(Problem description) Write out the entries below in full, exactly as given.

(Input for this task)
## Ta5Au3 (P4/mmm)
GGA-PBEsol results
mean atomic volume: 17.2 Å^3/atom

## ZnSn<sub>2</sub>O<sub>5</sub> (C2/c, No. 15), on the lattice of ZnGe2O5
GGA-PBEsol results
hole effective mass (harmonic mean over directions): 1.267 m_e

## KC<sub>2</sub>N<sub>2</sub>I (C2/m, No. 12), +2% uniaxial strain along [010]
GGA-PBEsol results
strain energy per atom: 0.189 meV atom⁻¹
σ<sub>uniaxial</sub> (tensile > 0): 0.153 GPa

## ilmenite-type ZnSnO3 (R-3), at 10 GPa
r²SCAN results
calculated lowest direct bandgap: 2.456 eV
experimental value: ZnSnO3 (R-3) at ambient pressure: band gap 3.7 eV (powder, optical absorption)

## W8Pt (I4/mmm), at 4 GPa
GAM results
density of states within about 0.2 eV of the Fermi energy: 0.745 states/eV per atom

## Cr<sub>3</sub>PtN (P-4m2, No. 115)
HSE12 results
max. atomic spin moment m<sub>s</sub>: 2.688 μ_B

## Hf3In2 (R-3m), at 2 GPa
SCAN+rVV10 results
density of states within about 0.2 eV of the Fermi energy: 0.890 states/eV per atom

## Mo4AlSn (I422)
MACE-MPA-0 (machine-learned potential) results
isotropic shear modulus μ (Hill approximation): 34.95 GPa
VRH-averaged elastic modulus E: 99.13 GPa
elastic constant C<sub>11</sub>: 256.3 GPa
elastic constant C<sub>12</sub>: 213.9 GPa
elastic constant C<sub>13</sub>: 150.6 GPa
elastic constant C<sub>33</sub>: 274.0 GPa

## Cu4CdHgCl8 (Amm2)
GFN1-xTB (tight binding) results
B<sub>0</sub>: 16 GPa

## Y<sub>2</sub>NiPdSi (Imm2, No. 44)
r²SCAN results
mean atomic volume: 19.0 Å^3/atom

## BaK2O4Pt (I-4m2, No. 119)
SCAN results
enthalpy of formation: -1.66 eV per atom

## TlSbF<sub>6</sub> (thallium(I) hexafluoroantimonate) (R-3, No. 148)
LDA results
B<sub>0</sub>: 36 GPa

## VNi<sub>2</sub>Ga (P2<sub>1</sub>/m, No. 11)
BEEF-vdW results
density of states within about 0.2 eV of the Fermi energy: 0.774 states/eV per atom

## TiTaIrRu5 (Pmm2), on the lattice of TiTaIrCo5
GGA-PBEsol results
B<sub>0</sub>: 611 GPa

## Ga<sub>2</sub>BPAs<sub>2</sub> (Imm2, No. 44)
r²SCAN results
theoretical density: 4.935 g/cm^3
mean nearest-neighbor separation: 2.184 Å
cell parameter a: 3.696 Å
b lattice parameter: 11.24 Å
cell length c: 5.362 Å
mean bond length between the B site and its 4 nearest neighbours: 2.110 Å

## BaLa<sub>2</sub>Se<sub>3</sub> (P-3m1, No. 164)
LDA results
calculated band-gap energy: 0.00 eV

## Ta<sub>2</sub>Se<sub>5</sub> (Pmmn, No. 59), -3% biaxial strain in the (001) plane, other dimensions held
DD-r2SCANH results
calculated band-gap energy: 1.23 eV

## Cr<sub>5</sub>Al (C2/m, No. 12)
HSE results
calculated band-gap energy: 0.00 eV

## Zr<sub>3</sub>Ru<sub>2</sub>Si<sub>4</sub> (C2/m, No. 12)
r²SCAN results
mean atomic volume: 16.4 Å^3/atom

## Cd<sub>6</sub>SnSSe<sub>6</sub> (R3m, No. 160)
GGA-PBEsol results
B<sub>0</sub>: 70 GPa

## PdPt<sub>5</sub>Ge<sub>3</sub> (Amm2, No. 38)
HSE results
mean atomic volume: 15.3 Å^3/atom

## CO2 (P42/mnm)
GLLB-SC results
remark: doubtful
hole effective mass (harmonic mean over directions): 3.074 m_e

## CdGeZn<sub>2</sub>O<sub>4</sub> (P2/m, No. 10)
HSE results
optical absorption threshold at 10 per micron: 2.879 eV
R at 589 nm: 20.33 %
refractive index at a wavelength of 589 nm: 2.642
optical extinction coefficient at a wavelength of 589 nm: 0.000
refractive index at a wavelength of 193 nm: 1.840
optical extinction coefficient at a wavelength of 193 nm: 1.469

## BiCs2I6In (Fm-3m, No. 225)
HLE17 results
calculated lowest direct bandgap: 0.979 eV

(Your solution)
## Ta5Au3 (P4/mmm)
GGA-PBEsol results
mean atomic volume: 17.2 Å^3/atom

## ZnSn<sub>2</sub>O<sub>5</sub> (C2/c, No. 15), on the lattice of ZnGe2O5
GGA-PBEsol results
hole effective mass (harmonic mean over directions): 1.267 m_e

## KC<sub>2</sub>N<sub>2</sub>I (C2/m, No. 12), +2% uniaxial strain along [010]
GGA-PBEsol results
strain energy per atom: 0.189 meV atom⁻¹
σ<sub>uniaxial</sub> (tensile > 0): 0.153 GPa

## ilmenite-type ZnSnO3 (R-3), at 10 GPa
r²SCAN results
calculated lowest direct bandgap: 2.456 eV
experimental value: ZnSnO3 (R-3) at ambient pressure: band gap 3.7 eV (powder, optical absorption)

## W8Pt (I4/mmm), at 4 GPa
GAM results
density of states within about 0.2 eV of the Fermi energy: 0.745 states/eV per atom

## Cr<sub>3</sub>PtN (P-4m2, No. 115)
HSE12 results
max. atomic spin moment m<sub>s</sub>: 2.688 μ_B

## Hf3In2 (R-3m), at 2 GPa
SCAN+rVV10 results
density of states within about 0.2 eV of the Fermi energy: 0.890 states/eV per atom

## Mo4AlSn (I422)
MACE-MPA-0 (machine-learned potential) results
isotropic shear modulus μ (Hill approximation): 34.95 GPa
VRH-averaged elastic modulus E: 99.13 GPa
elastic constant C<sub>11</sub>: 256.3 GPa
elastic constant C<sub>12</sub>: 213.9 GPa
elastic constant C<sub>13</sub>: 150.6 GPa
elastic constant C<sub>33</sub>: 274.0 GPa

## Cu4CdHgCl8 (Amm2)
GFN1-xTB (tight binding) results
B<sub>0</sub>: 16 GPa

## Y<sub>2</sub>NiPdSi (Imm2, No. 44)
r²SCAN results
mean atomic volume: 19.0 Å^3/atom

## BaK2O4Pt (I-4m2, No. 119)
SCAN results
enthalpy of formation: -1.66 eV per atom

## TlSbF<sub>6</sub> (thallium(I) hexafluoroantimonate) (R-3, No. 148)
LDA results
B<sub>0</sub>: 36 GPa

## VNi<sub>2</sub>Ga (P2<sub>1</sub>/m, No. 11)
BEEF-vdW results
density of states within about 0.2 eV of the Fermi energy: 0.774 states/eV per atom

## TiTaIrRu5 (Pmm2), on the lattice of TiTaIrCo5
GGA-PBEsol results
B<sub>0</sub>: 611 GPa

## Ga<sub>2</sub>BPAs<sub>2</sub> (Imm2, No. 44)
r²SCAN results
theoretical density: 4.935 g/cm^3
mean nearest-neighbor separation: 2.184 Å
cell parameter a: 3.696 Å
b lattice parameter: 11.24 Å
cell length c: 5.362 Å
mean bond length between the B site and its 4 nearest neighbours: 2.110 Å

## BaLa<sub>2</sub>Se<sub>3</sub> (P-3m1, No. 164)
LDA results
calculated band-gap energy: 0.00 eV

## Ta<sub>2</sub>Se<sub>5</sub> (Pmmn, No. 59), -3% biaxial strain in the (001) plane, other dimensions held
DD-r2SCANH results
calculated band-gap energy: 1.23 eV

## Cr<sub>5</sub>Al (C2/m, No. 12)
HSE results
calculated band-gap energy: 0.00 eV

## Zr<sub>3</sub>Ru<sub>2</sub>Si<sub>4</sub> (C2/m, No. 12)
r²SCAN results
mean atomic volume: 16.4 Å^3/atom

## Cd<sub>6</sub>SnSSe<sub>6</sub> (R3m, No. 160)
GGA-PBEsol results
B<sub>0</sub>: 70 GPa

## PdPt<sub>5</sub>Ge<sub>3</sub> (Amm2, No. 38)
HSE results
mean atomic volume: 15.3 Å^3/atom

## CO2 (P42/mnm)
GLLB-SC results
remark: doubtful
hole effective mass (harmonic mean over directions): 3.074 m_e

## CdGeZn<sub>2</sub>O<sub>4</sub> (P2/m, No. 10)
HSE results
optical absorption threshold at 10 per micron: 2.879 eV
R at 589 nm: 20.33 %
refractive index at a wavelength of 589 nm: 2.642
optical extinction coefficient at a wavelength of 589 nm: 0.000
refractive index at a wavelength of 193 nm: 1.840
optical extinction coefficient at a wavelength of 193 nm: 1.469

## BiCs2I6In (Fm-3m, No. 225)
HLE17 results
calculated lowest direct bandgap: 0.979 eV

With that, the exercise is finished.